Is there another way to include both UL- and LL-level weights in the likelihood calculation straight out of the bat within the stan code? Perhaps I could implement something similar to what’s described in Si et al. 2017 (also see post here—although I have not been able to adapt that situation to this scenario).

Thanks for your patience in reading this post, and for your guidance.

2 Likes

Hi, sorry, it looks like your post slipped through, despite being a very well written question. Did you manage to move forward in the meantime?

Generally there are two general ways I can think out of top of my head:

  • Add a random effect for both UL and the interaction of UL and LL. Since both are centered at zero, the random effect for UL_LL effectively centers around the UL random effect.
  • If what you are speaking about is truly a spatial dataset, maybe the UL grouping is artificial - what does it actually represent? If what you are after with the UL is just to say that more samples from different ULs are more “distant” and thus more likely to differ than those within an UL and in fact you can specify either a “neighbour” relationship or pairwise distances, it might make sense to model the full spatial structure as an ICAR model or a Gaussian process.

Best of luck with your model!

Thanks @martinmodrak! I’m having a look at the suggestions you mentioned. Just one quick question. Would either of those eliminate the need to include LL weights?

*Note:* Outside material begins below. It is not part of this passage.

0.4777], ["C", 0.1667, 0.6667, 0.4643], ["C", 0.3333, 0.0, 0.4643], ["C", 0.1667, 0.1667, 0.4643], ["C", 0.3333, 0.5, 0.4643], ["C", 0.5, 0.8333, 0.4643], ["C", 0.5, 0.3333, 0.4643], ["C", 0.6667, 0.6667, 0.4643], ["C", 0.8333, 0.0, 0.4643], ["C", 0.6667, 0.1667, 0.4643], ["C", 0.8333, 0.5, 0.4643], ["C", 0.0, 0.8333, 0.4643], ["C", 0.0, 0.3333, 0.4643], ["Si", 0.1667, 0.6667, 0.4239], ["Si", 0.3333, 0.0, 0.4239], ["Si", 0.1667, 0.1667, 0.4239], ["Si", 0.3333, 0.5, 0.4239], ["Si", 0.5, 0.8333, 0.4239], ["Si", 0.5, 0.3333, 0.4239], ["Si", 0.6667, 0.6667, 0.4239], ["Si", 0.8333, 0.0, 0.4239], ["Si", 0.6667, 0.1667, 0.4239], ["Si", 0.8333, 0.5, 0.4239], ["Si", 0.0, 0.8333, 0.4239], ["Si", 0.0, 0.3333, 0.4239], ["C", 1.0, 0.5, 0.4106], ["C", 0.1667, 0.8333, 0.4106], ["C", 0.0, 0.0, 0.4106], ["C", 0.1667, 0.3333, 0.4106], ["C", 0.3333, 0.6667, 0.4106], ["C", 0.3333, 0.1667, 0.4106], ["C", 0.5, 0.5, 0.4106], ["C", 0.6667, 0.8333, 0.4106], ["C", 0.5, 1.0, 0.4106], ["C", 0.6667, 0.3333, 0.4106], ["C", 0.8333, 0.6667, 0.4106], ["C", 0.8333, 0.1667, 0.4106], ["Si", 1.0, 0.5, 0.3702], ["Si", 0.1667, 0.8333, 0.3702], ["Si", 0.0, 0.0, 0.3702], ["Si", 0.1667, 0.3333, 0.3702], ["Si", 0.3333, 0.6667, 0.3702], ["Si", 0.3333, 0.1667, 0.3702], ["Si", 0.5, 0.5, 0.3702], ["Si", 0.6667, 0.8333, 0.3702], ["Si", 0.5, 1.0, 0.3702], ["Si", 0.6667, 0.3333, 0.3702], ["Si", 0.8333, 0.6667, 0.3702], ["Si", 0.8333, 0.1667, 0.3702], ["C", 0.1667, 0.6667, 0.3567], ["C", 0.3333, 0.0, 0.3567], ["C", 0.1667, 0.1667, 0.3567], ["C", 0.3333, 0.5, 0.3567], ["C", 0.5, 0.8333, 0.3567], ["C", 0.5, 0.3333, 0.3567], ["C", 0.6667, 0.6667, 0.3567], ["C", 0.8333, 0.0, 0.3567], ["C", 0.6667, 0.1667, 0.3567], ["C", 0.8333, 0.5, 0.3567], ["C", 0.0, 0.8333, 0.3567], ["C", 0.0, 0.3333, 0.3567], ["H", 0.1667, 0.6667, 0.3339], ["H", 0.3333, 0.0, 0.3339], ["H", 0.1667, 0.1667, 0.3339], ["H", 0.3333, 0.5, 0.3339], ["H", 0.5, 0.8333, 0.3339], ["H", 0.5, 0.3333, 0.3339], ["H", 0.6667, 0.6667, 0.3339], ["H", 0.8333, 0.0, 0.3339], ["H", 0.6667, 0.1667, 0.3339], ["H", 0.8333, 0.5, 0.3339], ["H", 0.0, 0.8333, 0.3339], ["H", 0.0, 0.3333, 0.3339], ["Si", 0.0067, 0.499, 0.0001], ["Si", 0.1569, 0.8243, 0.0007], ["Si", 0.9939, 0.9935, 0.9997], ["Si", 0.1704, 0.3385, 0.9996], ["Si", 0.3319, 0.6737, 0.0003], ["Si", 0.3241, 0.1595, 0.9985], ["Si", 0.5012, 0.5111, 0.9958], ["Si", 0.6627, 0.8446, 0.001], ["Si", 0.4938, 0.9996, 0.0005], ["Si", 0.6647, 0.3292, 0.9985], ["Si", 0.8322, 0.6671, 0.0004], ["Si", 0.8423, 0.1709, 0.9995], ["C", 0.1649, 0.6657, 0.0147], ["C", 0.3268, 0.9972, 0.0131], ["C", 0.1627, 0.1654, 0.0121], ["C", 0.3357, 0.5053, 0.0124], ["C", 0.4965, 0.8369, 0.0146], ["C", 0.4964, 0.3338, 0.0098], ["C", 0.6663, 0.6728, 0.012], ["C", 0.834, 0.0026, 0.0138], ["C", 0.6679, 0.1656, 0.0121], ["C", 0.8327, 0.4979, 0.012], ["C", 0.9962, 0.8314, 0.0142], ["C", 0.0035, 0.3342, 0.014], ["Si", 0.1663, 0.6662, 0.0542], ["Si", 0.3319, 0.9993, 0.0536], ["Si", 0.1658, 0.1662, 0.0532], ["Si", 0.3341, 0.501, 0.0531], ["Si", 0.4992, 0.8339, 0.0542], ["Si", 0.499, 0.3337, 0.0523], ["Si", 0.6661, 0.6677, 0.0531], ["Si", 0.8338, 0.0007, 0.0539], ["Si", 0.6673, 0.1664, 0.0532], ["Si", 0.8333, 0.4993, 0.0531], ["Si", 0.9992, 0.833, 0.054], ["Si", 0.0007, 0.3333, 0.0539], ["C", 0.1667, 0.5, 0.0671], ["C", 0.3333, 0.8333, 0.0671], ["C", 0.1667, 1.0, 0.0671], ["C", 0.3333, 0.3333, 0.0671], ["C", 0.5, 0.6667, 0.0671], ["C", 0.5, 0.1667, 0.0671], ["C", 0.6667, 0.5, 0.0671], ["C", 0.8333, 0.8333, 0.0671], ["C", 0.6667, 1.0, 0.0671], ["C", 0.8333, 0.3333, 0.0671], ["C", 0.0, 0.6667, 0.0671], ["C", 0.0, 0.1667, 0.0671], ["Si", 0.1667, 0.5, 0.1075], ["Si", 0.3333, 0.8333, 0.1075], ["Si", 0.1667, 1.0, 0.1075], ["Si", 0.3333, 0.3333, 0.1075], ["Si", 0.5, 0.6667, 0.1075], ["Si", 0.5, 0.1667, 0.1075], ["Si", 0.6667, 0.5, 0.1075], ["Si", 0.8333, 0.8333, 0.1075], ["Si", 0.6667, 1.0, 0.1075], ["Si", 0.8333, 0.3333, 0.1075], ["Si", 0.0, 0.6667, 0.1075], ["Si", 0.0, 0.1667, 0.1075], ["C", 0.1667, 0.6667, 0.121], ["C", 0.3333, 0.0, 0.121], ["C", 0.1667, 0.1667, 0.121], ["C", 0.3333, 0.5, 0.121], ["C", 0.5, 0.8333, 0.121], ["C", 0.5, 0.3333, 0.121], ["C", 0.6667, 0.6667, 0.121], ["C", 0.8333, 0.0, 0.121], ["C", 0.6667, 0.1667, 0.121], ["C", 0.8333, 0.5, 0.121], ["C", 0.0, 0.8333, 0.121], ["C", 0.0, 0.3333, 0.121], ["Si", 0.1667, 0.6667, 0.1613], ["Si", 0.3333, 0.0, 0.1613], ["Si", 0.1667, 0.1667, 0.1613], ["Si", 0.3333, 0.5, 0.1613], ["Si", 0.5, 0.8333, 0.1613], ["Si", 0.5, 0.3333, 0.1613], ["Si", 0.6667, 0.6667, 0.1613], ["Si", 0.8333, 0.0, 0.1613], ["Si", 0.6667, 0.1667, 0.1613], ["Si", 0.8333, 0.5, 0.1613], ["Si", 0.0, 0.8333, 0.1613], ["Si", 0.0, 0.3333, 0.1613], ["C", 1.0, 0.5, 0.1747], ["C", 0.1667, 0.8333, 0.1747], ["C", 0.0, 0.0, 0.1747], ["C", 0.1667, 0.3333, 0.1747], ["C", 0.3333, 0.6667, 0.1747], ["C", 0.3333, 0.1667, 0.1747], ["C", 0.5, 0.5, 0.1747], ["C", 0.6667, 0.8333, 0.1747], ["C", 0.5, 1.0, 0.1747], ["C", 0.6667, 0.3333, 0.1747], ["C", 0.8333, 0.6667, 0.1747], ["C", 0.8333, 0.1667, 0.1747], ["Si", 1.0, 0.5, 0.2151], ["Si", 0.1667, 0.8333, 0.2151], ["Si", 0.0, 0.0, 0.2151], ["Si", 0.1667, 0.3333, 0.2151], ["Si", 0.3333, 0.6667, 0.2151], ["Si", 0.3333, 0.1667, 0.2151], ["Si", 0.5, 0.5, 0.2151], ["Si", 0.6667, 0.8333, 0.2151], ["Si", 0.5, 1.0, 0.2151], ["Si", 0.6667, 0.3333, 0.2151], ["Si", 0.8333, 0.6667, 0.2151], ["Si", 0.8333, 0.1667, 0.2151], ["C", 0.1667, 0.6667, 0.2286], ["C", 0.3333, 0.0, 0.2286], ["C", 0.1667, 0.1667, 0.2286], ["C", 0.3333, 0.5, 0.2286], ["C", 0.5, 0.8333, 0.2286], ["C", 0.5, 0.3333, 0.2286], ["C", 0.6667, 0.6667, 0.2286], ["C", 0.8333, 0.0, 0.2286], ["C", 0.6667, 0.1667, 0.2286], ["C", 0.8333, 0.5, 0.2286], ["C", 0.0, 0.8333, 0.2286], ["C", 0.0, 0.3333, 0.2286], ["H", 0.1667, 0.6667, 0.2514], ["H", 0.3333, 0.0, 0.2514], ["H", 0.1667, 0.1667, 0.2514], ["H", 0.3333, 0.5, 0.2514], ["H", 0.5, 0.8333, 0.2514], ["H", 0.5, 0.3333, 0.2514], ["H", 0.6667, 0.6667, 0.2514], ["H", 0.8333, 0.0, 0.2514], ["H", 0.6667, 0.1667, 0.2514], ["H", 0.8333, 0.5, 0.2514], ["H", 0.0, 0.8333, 0.2514], ["H", 0.0, 0.3333, 0.2514], ["Pr", 0.2804, 0.9381, 0.9343], ["Pr", 0.4709, 0.8829, 0.7321], ["O", 0.9956, 0.677, 0.6789], ["O", 0.1129, 0.1031, 0.8348], ["O", 0.3344, 0.6966, 0.9661], ["O", 0.6357, 0.6449, 0.6782], ["O", 0.8313, 0.6649, 0.6221], ["Pr", 0.0583, 0.7575, 0.727], ["O", 0.6556, 0.8779, 0.9665], ["O", 0.145, 0.9727, 0.8909], ["O", 0.564, 0.6742, 0.8974], ["O", 0.1321, 0.8005, 0.9664], ["O", 0.8152, 0.2623, 0.7857], ["O", 0.6831, 0.383, 0.8291], ["O", 0.5384, 0.1338, 0.7422], ["O", 0.4935, 0.4553, 0.6185], ["O", 0.4423, 0.6834, 0.8265], ["O", 0.999, 0.3123, 0.7358], ["Pr", 0.8346, 0.3706, 0.8638], ["Pr", 0.3779, 0.2174, 0.7192], ["O", 0.034, 0.5643, 0.8301], ["Pr", 0.6265, 0.5267, 0.8686], ["Pr", 0.2274, 0.4503, 0.8561], ["O", 0.8671, 0.1793, 0.9643], ["O", 0.6479, 0.6148, 0.7831], ["Pr", 0.6662, 0.8373, 0.7939], ["O", 0.0233, 0.4914, 0.9656], ["Pr", 0.2867, 0.7456, 0.8019], ["N", 0.246, 0.669, 0.7475], ["O", 0.3757, 0.2003, 0.7962], ["N", 0.5129, 0.5369, 0.9585], ["O", 0.4063, 0.3916, 0.8456], ["Pr", 0.323, 0.5562, 0.9312], ["Pr", 0.1066, 0.7474, 0.8655], ["Pr", 0.0225, 0.4803, 0.7742], ["O", 0.4734, 0.9685, 0.902], ["O", 0.8022, 0.2756, 0.6749], ["O", 0.9571, 0.5657, 0.8939], ["O", 0.3039, 0.1367, 0.9626], ["Pr", 0.5697, 0.1599, 0.7932], ["Pr", 0.1985, 0.7149, 0.6532], ["O", 0.1995, 0.3367, 0.6205], ["N", 0.4043, 0.4207, 0.7408], ["Pr", 0.0523, 0.1605, 0.9344], ["Pr", 0.8599, 0.8356, 0.6593], ["Pr", 0.8665, 0.5079, 0.9386], ["Pr", 0.3245, 0.147, 0.8564], ["Pr", 0.23, 0.47, 0.7209], ["O", 0.9222, 0.9952, 0.7828], ["Pr", 0.6393, 0.0277, 0.6539], ["Pr", 0.5213, 0.8324, 0.87], ["Pr", 0.774, 0.4688, 0.655], ["O", 0.9781, 0.9747, 0.9646], ["Pr", 0.6622, 0.5958, 0.7263], ["N", 0.6462, 0.3554, 0.8987], ["Pr", 0.7305, 0.7706, 0.938], ["O", 0.8156, 0.9973, 0.9094], ["O", 0.1567, 0.0142, 0.7402], ["O", 0.7364, 0.9918, 0.8361], ["O", 0.0008, 0.5002, 0.624], ["O", 0.5003, 0.9211, 0.7846], ["Pr", 0.1435, 0.9953, 0.7907], ["O", 0.0681, 0.7525, 0.7825], ["Pr", 0.0108, 0.2663, 0.6547], ["O", 0.8616, 0.5302, 0.7447], ["O", 0.6239, 0.3827, 0.701], ["O", 0.8283, 0.1646, 0.6206], ["Pr", 0.406, 0.4314, 0.7924], ["O", 0.2748, 0.656, 0.8825], ["O", 0.1723, 0.4116, 0.8024], ["O", 0.2464, 0.2241, 0.6787], ["O", 0.2967, 0.9355, 0.8312], ["O", 0.1809, 0.8698, 0.6206], ["O", 0.6706, 0.8647, 0.7422], ["O", 0.2708, 0.3306, 0.9057], ["O", 0.1843, 0.3472, 0.9644], ["O", 0.6644, 0.3168, 0.9629], ["O", 0.4186, 0.8807, 0.683], ["Pr", 0.7658, 0.3007, 0.7224], ["Pr", 0.9178, 0.0229, 0.7299], ["N", 0.8572, 0.732, 0.8484], ["O", 0.3394, 0.6708, 0.62], ["O", 0.4796, 0.0046, 0.9653], ["Pr", 0.4708, 0.3309, 0.9351], ["Pr", 0.9224, 0.965, 0.8665], ["Pr", 0.2613, 0.1438, 0.6356], ["O", 0.4836, 0.0031, 0.6193], ["O", 0.8533, 0.038, 0.6811], ["O", 0.6612, 0.8317, 0.6243], ["N", 0.0203, 0.026, 0.6252], ["Pr", 0.9503,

I think both could, but I don’t think I completely understand what you are after. In the nested random effects case, the UL level is represented directly, with an explicitly spatial model you should be able to make predictions for all locations across an UL (even those not samples in the LL) and average over those. You could also do some sort of MRP (Multilevel-regression with poststratification) if you believe there is a noticeable systematic bias in which regions are represented (I do not do surveys myself, but my impression from the forums is that MRP is one of the best readily available methods to do this).